» Activity: Starting with the line that contains "PtCu3 (Pm-3m), relaxed" and stopping after the line that contains "8, relaxed in PBEsol", return each line below exactly as written, with no others.

--- Dataset records ---

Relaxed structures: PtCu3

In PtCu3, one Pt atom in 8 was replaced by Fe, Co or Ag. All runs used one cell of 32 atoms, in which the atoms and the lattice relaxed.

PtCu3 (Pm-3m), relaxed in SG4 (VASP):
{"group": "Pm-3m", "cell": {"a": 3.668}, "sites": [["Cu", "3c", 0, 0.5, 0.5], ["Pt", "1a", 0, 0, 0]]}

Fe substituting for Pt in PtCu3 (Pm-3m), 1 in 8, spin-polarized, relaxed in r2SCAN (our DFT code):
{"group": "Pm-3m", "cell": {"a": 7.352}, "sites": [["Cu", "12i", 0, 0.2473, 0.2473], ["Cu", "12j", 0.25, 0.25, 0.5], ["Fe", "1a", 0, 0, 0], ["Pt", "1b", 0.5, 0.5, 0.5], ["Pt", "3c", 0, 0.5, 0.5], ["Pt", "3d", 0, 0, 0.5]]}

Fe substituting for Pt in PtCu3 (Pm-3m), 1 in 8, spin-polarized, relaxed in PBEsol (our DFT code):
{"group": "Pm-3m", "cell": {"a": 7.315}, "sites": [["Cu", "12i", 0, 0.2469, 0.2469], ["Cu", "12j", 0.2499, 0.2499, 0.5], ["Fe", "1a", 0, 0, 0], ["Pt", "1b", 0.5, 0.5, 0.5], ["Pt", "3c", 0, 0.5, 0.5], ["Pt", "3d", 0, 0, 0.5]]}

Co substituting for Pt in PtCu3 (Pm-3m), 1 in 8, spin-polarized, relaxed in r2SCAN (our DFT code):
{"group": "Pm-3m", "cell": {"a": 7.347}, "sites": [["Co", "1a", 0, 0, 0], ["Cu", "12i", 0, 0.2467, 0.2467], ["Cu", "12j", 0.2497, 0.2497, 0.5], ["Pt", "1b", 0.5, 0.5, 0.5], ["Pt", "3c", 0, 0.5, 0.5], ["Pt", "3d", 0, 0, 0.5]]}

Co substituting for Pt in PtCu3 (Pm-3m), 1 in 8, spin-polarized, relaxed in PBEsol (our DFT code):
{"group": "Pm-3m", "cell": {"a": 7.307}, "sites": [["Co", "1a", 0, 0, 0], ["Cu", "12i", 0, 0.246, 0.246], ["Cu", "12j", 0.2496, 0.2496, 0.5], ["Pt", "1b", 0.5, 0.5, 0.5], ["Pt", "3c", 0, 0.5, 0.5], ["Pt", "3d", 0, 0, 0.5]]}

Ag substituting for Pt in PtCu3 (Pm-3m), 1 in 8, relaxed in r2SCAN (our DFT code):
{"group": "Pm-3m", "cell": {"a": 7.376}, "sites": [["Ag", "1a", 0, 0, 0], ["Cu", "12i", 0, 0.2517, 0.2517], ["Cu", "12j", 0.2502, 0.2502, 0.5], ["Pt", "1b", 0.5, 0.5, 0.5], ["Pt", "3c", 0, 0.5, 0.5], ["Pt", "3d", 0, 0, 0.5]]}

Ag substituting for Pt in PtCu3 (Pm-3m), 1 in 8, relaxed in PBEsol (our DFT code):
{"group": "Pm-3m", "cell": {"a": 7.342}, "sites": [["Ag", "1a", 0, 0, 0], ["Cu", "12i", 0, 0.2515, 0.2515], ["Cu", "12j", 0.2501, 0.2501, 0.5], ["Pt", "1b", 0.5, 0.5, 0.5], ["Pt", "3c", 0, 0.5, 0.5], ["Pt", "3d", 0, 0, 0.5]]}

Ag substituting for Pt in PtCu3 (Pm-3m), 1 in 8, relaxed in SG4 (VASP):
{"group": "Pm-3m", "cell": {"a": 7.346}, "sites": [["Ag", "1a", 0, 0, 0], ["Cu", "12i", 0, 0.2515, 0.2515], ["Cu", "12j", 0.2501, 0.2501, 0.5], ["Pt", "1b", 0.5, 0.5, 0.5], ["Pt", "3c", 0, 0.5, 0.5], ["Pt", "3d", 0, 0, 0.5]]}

---

» Answer box:
PtCu3 (Pm-3m), relaxed in SG4 (VASP):
{"group": "Pm-3m", "cell": {"a": 3.668}, "sites": [["Cu", "3c", 0, 0.5, 0.5], ["Pt", "1a", 0, 0, 0]]}

Fe substituting for Pt in PtCu3 (Pm-3m), 1 in 8, spin-polarized, relaxed in r2SCAN (our DFT code):
{"group": "Pm-3m", "cell": {"a": 7.352}, "sites": [["Cu", "12i", 0, 0.2473, 0.2473], ["Cu", "12j", 0.25, 0.25, 0.5], ["Fe", "1a", 0, 0, 0], ["Pt", "1b", 0.5, 0.5, 0.5], ["Pt", "3c", 0, 0.5, 0.5], ["Pt", "3d", 0, 0, 0.5]]}

Fe substituting for Pt in PtCu3 (Pm-3m), 1 in 8, spin-polarized, relaxed in PBEsol (our DFT code):
{"group": "Pm-3m", "cell": {"a": 7.315}, "sites": [["Cu", "12i", 0, 0.2469, 0.2469], ["Cu", "12j", 0.2499, 0.2499, 0.5], ["Fe", "1a", 0, 0, 0], ["Pt", "1b", 0.5, 0.5, 0.5], ["Pt", "3c", 0, 0.5, 0.5], ["Pt", "3d", 0, 0, 0.5]]}

Co substituting for Pt in PtCu3 (Pm-3m), 1 in 8, spin-polarized, relaxed in r2SCAN (our DFT code):
{"group": "Pm-3m", "cell": {"a": 7.347}, "sites": [["Co", "1a", 0, 0, 0], ["Cu", "12i", 0, 0.2467, 0.2467], ["Cu", "12j", 0.2497, 0.2497, 0.5], ["Pt", "1b", 0.5, 0.5, 0.5], ["Pt", "3c", 0, 0.5, 0.5], ["Pt", "3d", 0, 0, 0.5]]}

Co substituting for Pt in PtCu3 (Pm-3m), 1 in 8, spin-polarized, relaxed in PBEsol (our DFT code):
{"group": "Pm-3m", "cell": {"a": 7.307}, "sites": [["Co", "1a", 0, 0, 0], ["Cu", "12i", 0, 0.246, 0.246], ["Cu", "12j", 0.2496, 0.2496, 0.5], ["Pt", "1b", 0.5, 0.5, 0.5], ["Pt", "3c", 0, 0.5, 0.5], ["Pt", "3d", 0, 0, 0.5]]}

Ag substituting for Pt in PtCu3 (Pm-3m), 1 in 8, relaxed in r2SCAN (our DFT code):
{"group": "Pm-3m", "cell": {"a": 7.376}, "sites": [["Ag", "1a", 0, 0, 0], ["Cu", "12i", 0, 0.2517, 0.2517], ["Cu", "12j", 0.2502, 0.2502, 0.5], ["Pt", "1b", 0.5, 0.5, 0.5], ["Pt", "3c", 0, 0.5, 0.5], ["Pt", "3d", 0, 0, 0.5]]}

Ag substituting for Pt in PtCu3 (Pm-3m), 1 in 8, relaxed in PBEsol (our DFT code):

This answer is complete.